Do you have the scrappiness of an athlete or the creative vision of an artist?
By Cheryl Yeoh (Co-Founder & CEO, Reclip.It)
I’ve come to observe that there are usually two kinds of founders – athletes or artists. Ideally, you’re some composition of the two. And even if you’re not a real life athlete or artist, there are interesting comparisons to be drawn from these groups that will make you a better entrepreneur.
Athletes have to go through long, brutal hours of training. They have to be so focused when competing and mentally strong. They usually do only one thing but do them really really well. They are dedicated in their profession and always striving for perfection. They’re one of the most disciplined people on earth and they never give up.
This keeps me motivated every time I’m spinning at the gym. As a former athlete, I usually try to cycle harder than everyone else, even when I’m exhausted. Even when the instructor never showed up and half the class has gone home, the few of us who stay back will put on our own music and spin harder than when our instructor was around, and even when no one is looking.

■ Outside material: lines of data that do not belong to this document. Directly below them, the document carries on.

Output of a DFT surrogate for real and hypothetical materials

## Sr2MnO3 (space group C2/c), at 300 K
ML-r2SCAN+U results
frequency below which heat is carried (50%): 52.6 cm-1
Output of a DFT surrogate for known or invented materials (not first-principles results):

compound & theory & remark & result \\
\hline
I4/mmm Ca2ZnN2(001) on R-3c Al2O3(0001) & ML-r²SCAN+rVV10 with HSE06 band edges & - & valence band step from Al₂O₃ to Ca₂ZnN₂ 4.02 eV \\
W(110) on Na2O(111) (antifluorite structure) & ML-r²SCAN+rVV10 & this method failed a lab check & work of separation W_sep 0.61 J/m² \\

Properties predicted by machine learning:

When ScPd3 on an InAs(110) substrate is calculated with ML-r2SCAN meta-GGA, the interface energy is 0.44 J/m².
When the (114) face of tetragonal Ca2Zn2HgSe3S2 in I-4m2 is calculated with an ML model of the study of adsorption in HSE06 (starting from r²SCAN+rVV10's structures), the adsorption energy of O by HSE06 is 1.60 eV.
When monoclinic MgGa2SiAs4 in C2/m is calculated with ML-r²SCAN+rVV10, the bulk modulus is 66 GPa.
When the (010) face of orthorhombic Mn2Ir in Cmcm is calculated with ML-r2SCAN meta-GGA, the work function is 4.51 eV.
When the AlSb–InxAl1−xAs (x = 0.75) heterointerface, coherently strained to (110)-oriented GaSb is calculated with ML-HSE06 + SOC (remark: this method failed a lab check), the hole barrier from the first layer into the second is 0.31 eV.
When monoclinic Mn4AgAs2PbO15 in C2/m is calculated with ML-r²SCAN+U+rVV10, the mean electron mass is 1.73 m_e.
When P63/mmc InSe(0001) on P42/mnm MgTa2O6(101) is calculated with ML-r²SCAN+rVV10 (remark: this method failed a lab check), the work of separation is 0.27 J/m².
We ran ML-r²SCAN+rVV10 on triclinic Sr2Cu(HSeO3)2(SeO3)2 in P-1 and found that its shear modulus is 22.3 GPa.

monoclinic SrB2GeO6 (No. 15) by ML-r²SCAN → r2SCAN band gap without spin-orbit coupling 4.90 eV
La3Y3Se2S4F6 (P63mc) by ML-r²SCAN → r2SCAN band gap without spin-orbit coupling 2.48 eV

Predictions of a model fitted to DFT for real and hypothetical materials (not first-principles results)

- TaScGe$_2$As$_2$ (P4mm): ML-r²SCAN D(E$_F$) 0.31 per eV per atom
- Cd$_2$ZnTe$_3$ (Cc): ML-r²SCAN max. piezo charge constant d (shear mode) 2.6 pC/N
Predictions of a model fitted to DFT for possibly hypothetical materials

Formula, Space group, System, Theory, HSE06-calculated oxygen adsorption energy ΔE_O [eV]
EuAu4Cd2 intermetallic, I4/mmm, (112)-oriented surface, an ML model of the study of adsorption in HSE06 (starting from r2SCAN's structures), 0.9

compound, symmetry, theory, electron effective mass [mₑ]
C₁₉H₁₄AtS, #2, ML-r2SCAN+rVV10, 3.5
Sc₂GeTe₃Se, #160, "ML-r2SCAN, without spin-orbit coupling, over all directions", 0.65
K₂NaInAs₂, #72, ML-r2SCAN+rVV10, 0.157
RbLiAg₂Br₄, #23, ML-r2SCAN+rVV10, 0.39
MoSi₂O₆, #15, ML-r2SCAN+U, 10.5
K₂Sn₂S₅, #15, ML-r2SCAN+rVV10, 0.55
CsBeAsO₄, #33, ML-DFT-r2SCAN, 0.51
PbSn₃O₈, #154, "ML-r2SCAN, without spin-orbit coupling, over all directions", 0.38
K₄MgP₁₄, #2, ML-r2SCAN+rVV10, 1.78
sodium hexachloroplumbate (Na₂PbCl₆), #148, ML-r2SCAN+rVV10, 1.46
Cs3RhF6, Fm-3m, ML-DFT-r2SCAN, 3.4
ScGaHfO5, Pnma, ML-DFT-r2SCAN, 0.74
Ac₄YNbSe₂F₁₄, #64, ML-DFT-r2SCAN, 15.0
GeBPO6, P1, "ML-r2SCAN+rVV10, without spin-orbit coupling, over all directions", 0.65
Tl₂H₂P₂O₆·2H₂O, #14, ML-DFT-r2SCAN, 1.23
ZrTiMn2O8, I4cm, ML-r2SCAN+U, 1.42
FrP₂, #12, ML-r2SCAN+rVV10, 0.50
Sr₃GeO, #221, ML-DFT-r2SCAN, 0.144
Ca₅GaTi₃NbSi₅O₂₅, #2, ML-DFT-r2SCAN, 3.0
MgW₂O₄, #227, ML-r2SCAN+U, 0.41
C₆H₁₆N₆O₁₀Zn, #15, ML-r2SCAN+rVV10, 10.6
ordered BaTe₀.₅Se₀.₅, #123, ML-r2SCAN+rVV10, 0.40
KLiCeBr6, P-31c, ML-r2SCAN+rVV10, 48
Ba2SeO5, Fmm2, ML-DFT-r2SCAN, 0.66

Learned estimates of DFT results for real and hypothetical materials:

| compound | theory | remark | formation energy relative to the pure elements [eV/atom] |
|---|---|---|---|
| melt-quenched amorphous Ga0.54Zr0.46O1.73 | ML-r²SCAN+rVV10 | a learned potential made the glass | -2.83 |
| a-Zr0.88B0.06Si0.06 | ML-r2SCAN meta-GGA | a learned potential made the glass | -0.06 |
| melt-quenched amorphous Sn0.35Zn0.34Ga0.31O1.5 | ML-r²SCAN+rVV10 | a learned potential made the glass | -1.78 |
| amorphous Sr53Cu47 oxynitride with 47% N | ML-r²SCAN+rVV10 | a learned potential made the glass | -1.42 |
| melt-quenched amorphous C-Si (49 at.% Si, balance C, mass density 2.662 g cm⁻³) | ML-r²SCAN+rVV10 | a learned potential made the glass | 0.21 |
| melt-quenched amorphous Pb0.5Sc0.5O1.25 | ML-r²SCAN+rVV10 | a learned potential made the glass | -2.56 |
| melt-quenched amorphous silicon yttrium zinc oxynitride (Si0.65Y0.22Zn0.13O0.917N0.562) | ML-r²SCAN+rVV10 | a learned potential made the glass | -2.30 |
| amorphous Fe6Se82S12 | ML-r²SCAN+rVV10 | a learned potential made the glass | 0.03 |
| melt-quenched amorphous Ge0.46Se0.28Si0.13Te0.13 | ML-r²SCAN+rVV10 | a learned potential made the glass | -0.04 |
| melt-quenched amorphous Si0.44Ti0.32W0.14Hf0.1O2.14 | ML-r²SCAN+rVV10 | a learned potential made the glass | -2.98 |
| melt-quenched amorphous Zr0.53Ta0.26Hf0.21O2.13 | ML-r²SCAN+rVV10 | a learned potential made the glass | -3.50 |
| melt-quenched amorphous Hf0.8Ta0.12Ge0.08O2.06 | ML-r²SCAN+rVV10 | a learned potential made the glass | -3.48 |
Estimates, from a fitted model

For each compound: ML-estimated transverse speed of sound [km s⁻¹]; ML-estimated bulk modulus [gigapascals]; ML-estimated θ_D [K]; ML-estimated melting point T_m [K]; ML-estimated mean atomic volume [Å^3]
Ti2AlC0.32N0.68 | 5.4 165 719 2316 13.20
GeSe3O8 | 2.4 33.2 314 794 13.92
potassium zinc copper antimonide (K8Zn13.58Cu4.42Sb28) | 1.9 36.7 204 851 28.5
SrFe1.41Co0.59As2 | 2.4 64 266 1505 18.99
thulium iron phosphide (TmFeP) | 2.9 125 349 1929 16.28
strontium magnesium nitride (Sr2MgN2) | 3.0 70 353 1474 19.21
BCoF10N | 1.8 14.0 238 338 12.90
barium nickel tin antimonide (Ba0.42Ni4Sn9.08Sb2.92) | 2.3 86 259 978 22.2
DyCoSbP6 | 3.6 103 444 1316 17.67
Ca3I2O2 | 2.2 33.7 236 1471 24.0
Ag2MgNaNbO5 | 2.8 108 365 1316 12.38
Ba5Ga4Bi5 intermetallic | 1.7 34.3 154 1122 34.9
iron molybdenum carbide (Fe2Mo2C3) (C2/m, monoclinic) | 4.1 272 570 1895 10.00
CaEr2Se4 | 2.1 59 226 1815 26.7
EuPd2Ga20 intermetallic | 2.2 75 273 722 18.30
Ag2Se0.99S0.01 (P2_12_12_1, orthorhombic) | 1.3 69 163 1135 20.0
rhodium yttrium oxide (RhYO3) | 3.4 195 472 2025 11.33
Cu2Tl0.03Ge0.97S3 | 2.6 75 319 1059 18.66
Ni0.8Pd0.2 intermetallic | 2.8 183 399 1624 11.76
ZrAu0.7Al1.3 intermetallic | 3.0 133 357 1770 17.98
cerium phosphide (Ce5P2) | 2.1 45.9 207 1517 27.2
GeSi2Ti3 | 4.3 142 589 2008 15.24
manganese iron cobalt phosphide (Mn2Fe1.3Co0.7P2) | 3.6 146 477 1416 11.74
HfPt2 intermetallic | 2.0 209 243 2415 16.83
CdTiNi2Sb2 | 2.5 99 299 1230 18.49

compound, functional, interface energy [J/m²]
PtBi/ZnS(110) contact, ML-r²SCAN, 0.82
HfSi2/CdTe(001) contact, ML-r²SCAN, 0.32
RuSb/AlP(001) contact, ML-r²SCAN, 0.88
NiSb2/CdSe(000-1) contact, ML-r²SCAN, 0.71
Y on F-terminated diamond(001), ML-r²SCAN, -3.67
Sc3Si5/Ga2AsP(001) contact, ML-r²SCAN, 0.15
TiP/AlGaN2(0001) contact, ML-r²SCAN, 0.27
Ni3Sn4/BP(001) contact, ML-r²SCAN, 1.15
"V3B2/Si(001) contact, with Pt segregated at the interface", ML-r²SCAN, 0.99
NiAl/InAlAs2(001) contact, ML-r²SCAN, 1.30
Au/InGaAs2(001) contact, ML-r²SCAN, 0.50
IrSn2/GaSb(110) contact, ML-r²SCAN, 0.71
MgEr/AlGaN2(0001) contact, ML-r²SCAN, -0.84
In/CdTe(001) contact, ML-r²SCAN, 0.08
Sc5Sn3 on AlGaN2(000-1), ML-r²SCAN, -0.21
NbGa3/GaN(000-1) contact, ML-r²SCAN, 1.16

C2O8SbTl (space group #12) by ML-r²SCAN + SOC -> spin-splitting energy ΔE (VB) 0.0 meV
Li2Cu2HfTe4 (space group C222) by ML-r²SCAN+rVV10 -> density 5.8 g/cc
Ag2Cl6HgNa2 (space group #12) by ML-r²SCAN + SOC -> k-linear conduction-band spin-splitting coefficient 0.000 eV Å
Al3Hf4Ti (space group #123) by ML-DFT (r2SCAN) -> interband part of Im ε(ω) at a photon energy of 1.5 eV 30
YIr2 on ZnSe(110) by ML-r²SCAN with HSE06 band edges (remark: this method failed a lab check) -> barrier height ΦBp 1.7 eV
AuHfInPt (space group #216) by ML-DFT (r2SCAN) -> reflectance at a wavelength of 633 nm 59 %
cubic SrF2(111)/tetragonal BaTe3(001) heterojunction by ML-r²SCAN+rVV10 with HSE06 band edges -> conduction-band edge of SrF2 above that of BaTe3 4.2 eV
SrS2 (space group I4/mcm) by ML-DFT (r2SCAN) -> elastic constant C33 94 GPa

# Surrogate-model predictions for possibly hypothetical materials (not simulated directly)

## ZrLiZnIn (F-43m, No. 216)
ML-DFT (r2SCAN) results
light transmittance τ_v of a 10 nm layer: 25.8 %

Athletes are doing it for themselves, not others. They do it to better their timing, jump higher, swim faster, push harder, or be more accurate… to set a personal record. They push their bodies to the limits and understand that it’s a state of mind. They understand that they are in control of their minds and that is one of the most important factors that separates the good athlete from the great athlete.

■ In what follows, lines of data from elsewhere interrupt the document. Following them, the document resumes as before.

{"formula": "tetragonal SnO(001) grown on orthorhombic perovskite YScO3(100)", "xc": "ML-r2SCAN+rVV10", "remark": "this method failed a lab check", "work per unit area to separate the interface into two free surfaces [J/m2]": 0.43}
{"formula": "monolayer WSi2N4 on In(101)", "xc": "ML-r2SCAN+rVV10 with HSE06 band edges", "remark": "this method failed a lab check", "Schottky barrier height for electrons [eV]": 0.76}
{"formula": "crystalline Pd3Al on amorphous ZrO2", "xc": "ML-r²SCAN", "remark": "a learned potential made the glass", "rigid work of separation [J/m2]": 1.46}
{"formula": "CrIr2O6", "sg": "Pbcn", "case": "(211) surface", "xc": "ML-r²SCAN", "workfunction [eV]": 5.82}
{"formula": "rhombohedral Gd2Er4Tl2CdS11", "sg": "R-3m", "xc": "ML-r2SCAN+rVV10", "remark": "4f levels left out", "estimated bandgap energy [eV]": 1.93}
{"formula": "trigonal Mg3ZrBi6O17 (01-13)", "sg": "P-3m1", "xc": "ML-r²SCAN", "surface energy [J/m2]": 0.65}
{"formula": "hexagonal CsTa3Se3 (0001)", "sg": "P6_3/m", "xc": "ML-RPBE", "O adsorption energy (RPBE) [eV]": 0.24}
{"formula": "As20Ge33Se41Si6 glass", "xc": "ML-r²SCAN", "remark": "a learned potential made the glass", "ε_s": 14.8}
{"formula": "TaSe4", "sg": "P4/mcc", "case": "(110) surface", "xc": "ML-RPBE", "H adsorption energy (RPBE) [eV]": 0.29}
{"formula": "orthorhombic Sn2S3(001) on top of rhombohedral perovskite CsGeI3(11-20)", "xc": "ML-r2SCAN+rVV10 with HSE06 band edges", "ΔE_v (Sn2S3 relative to CsGeI3) [eV]": -0.29}
{"formula": "cubic Nb3Pt(111)/trigonal CaO2H2(0001)", "xc": "ML-r2SCAN+rVV10 with HSE06 band edges", "remark": "this method failed a lab check", "Schottky barrier height for electrons [eV]": 1.50}
{"formula": "tetragonal BaSrZrTiN4", "sg": "P4mm", "xc": "ML-r²SCAN", "remark": "without LO-TO splitting", "maximum zone-center phonon frequency (no LO-TO splitting) [cm⁻¹]": 779}
{"formula": "amorphous Ga21Sn50Te29", "xc": "ML-r2SCAN+rVV10", "remark": "a learned potential made the glass", "tensile modulus [GPa]": 40.8}
{"formula": "orthorhombic NH4Ga(SnO3)(OH)2", "sg": "Pnma", "xc": "ML-r2SCAN+rVV10", "effective mass of a hole (m*_h) [m₀]": 5.5}
{"formula": "Zn4In3AlP4Se4", "sg": "R3m", "case": "(11-20) surface", "xc": "ML-r²SCAN", "surface energy [J/m2]": 0.58}
{"formula": "tetragonal HgCdTe2", "sg": "P-4m2", "case": "Te vacancy (Va_{Te}) diffusion, ion charge: -2, path: the easiest", "xc": "ML-r2SCAN+rVV10 on a learned potential's paths", "barrier height for migration [eV]": 0.94}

YIr/Si(001) interface, with segregated La
functional: ML-r²SCAN
specific interfacial energy: -0.37 J m⁻²

Ag₃Sn/3C-SiC(110) interface
functional: ML-r²SCAN
specific interfacial energy: 2.28 J m⁻²

ScB₂/Cd₂SeTe(110) interface
functional: ML-r²SCAN
specific interfacial energy: 0.84 J m⁻²

Zr5Si3 on O-terminated diamond(111)
functional: ML-r²SCAN
specific interfacial energy: -5.47 J m⁻²

Sn₄As₃/SiGe(110) interface
functional: ML-r²SCAN
specific interfacial energy: 0.58 J m⁻²

Bi/ZnO(0001) interface
functional: ML-r²SCAN
specific interfacial energy: 0.97 J m⁻²

Ti₃Au/β-Ga₂O₃(100) interface
functional: ML-r²SCAN
specific interfacial energy: -3.31 J m⁻²

ScAs/Ge(001) interface
functional: ML-r²SCAN
specific interfacial energy: 0.97 J m⁻²

TaC on InAlP2(110)
functional: ML-r²SCAN
specific interfacial energy: 1.11 J m⁻²

Cd/AlN(0001) interface
functional: ML-r²SCAN
specific interfacial energy: 1.75 J m⁻²

NbB₂/ZnTe(001) interface
functional: ML-r²SCAN
specific interfacial energy: 1.34 J m⁻²

Ru2Si on ZnSe(110)
functional: ML-r²SCAN
specific interfacial energy: 1.41 J m⁻²

ErAu/β-Ga₂O₃(100) interface
functional: ML-r²SCAN
specific interfacial energy: -4.20 J m⁻²

PdPb₂/ZnO(10-10) interface
functional: ML-r²SCAN
specific interfacial energy: 0.94 J m⁻²

YCu5 on BeTe(110)
functional: ML-r²SCAN
specific interfacial energy: 0.07 J m⁻²

LaPd3 on GaN(0001)
functional: ML-r²SCAN
specific interfacial energy: 1.18 J m⁻²

Ta₃B₄/AlN(000-1) interface
functional: ML-r²SCAN
specific interfacial energy: 2.72 J m⁻²

Hf₂Ga₃/Cd₂SeTe(110) interface
functional: ML-r²SCAN
specific interfacial energy: 0.75 J m⁻²

PdCu₃/InAlAs₂(001) interface
functional: ML-r²SCAN
specific interfacial energy: 0.67 J m⁻²

VAu₂/N-terminated diamond(001) interface
functional: ML-r²SCAN
specific interfacial energy: 3.00 J m⁻²

TaC/InAlP₂(001) interface
functional: ML-r²SCAN
specific interfacial energy: 1.00 J m⁻²

IrGa on Si(110), with segregated Ir
functional: ML-r²SCAN
specific interfacial energy: -0.28 J m⁻²

Ti₂Pd₃/O-terminated diamond(001) interface
functional: ML-r²SCAN
specific interfacial energy: -4.45 J m⁻²

TiPt₈/InP(001) interface
functional: ML-r²SCAN
specific interfacial energy: -0.01 J m⁻²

Sometimes I look back to my high school college years and see those qualities that I carry in the sparring ring come out in my startup. When you get kicked or fall down, you get up immediately, no matter how painful it feels. You almost have to ignore the blood and bruises, and keep going even when you’re injured (this explains why I have a high tolerance for pain and it’s easier for me to block out setbacks in my startup and march forward).
Being an athlete trains you to some extent to be bullish and immune to big blows, because you know they’re inevitable. You just have to be on guard and try to minimize them. And attack when the opportunity is right. You also have to stay so focused on the target because your opponent may beat you to death if you’re caught off guard (well, maybe just a lose a match). People around will keep cheering on you, which is motivating but usually a blur. Sometimes you win, sometimes you lose. But you train harder so you don’t get your ass kicked and you train until you win more matches than you lose them.
In short, athletes have persistence, grit and focus. They are usually motivated by personal achievement. Are you an “athlete” entrepreneur?
Artists tend to be more creative visionaries. And by artists, I mean painters, musicians, actors, singers, or any profession that produces an art form to inspire an audience. They start with a blank canvas, and have to decide what to paint, what colors to use, what size a painting, what perspective. Do you copy another painting? Do you originate it? Or do you copy AND improvise it?
Artists tend to set out with an idea of the end goal, although they’re not bound by it. They often let the brushes and colors take a life of its own and the ultimate result is a mastery that is influenced by the journey. I think it’s quite brilliant and artist-type founders tend to breed innovation and allow room for positive changes to happen.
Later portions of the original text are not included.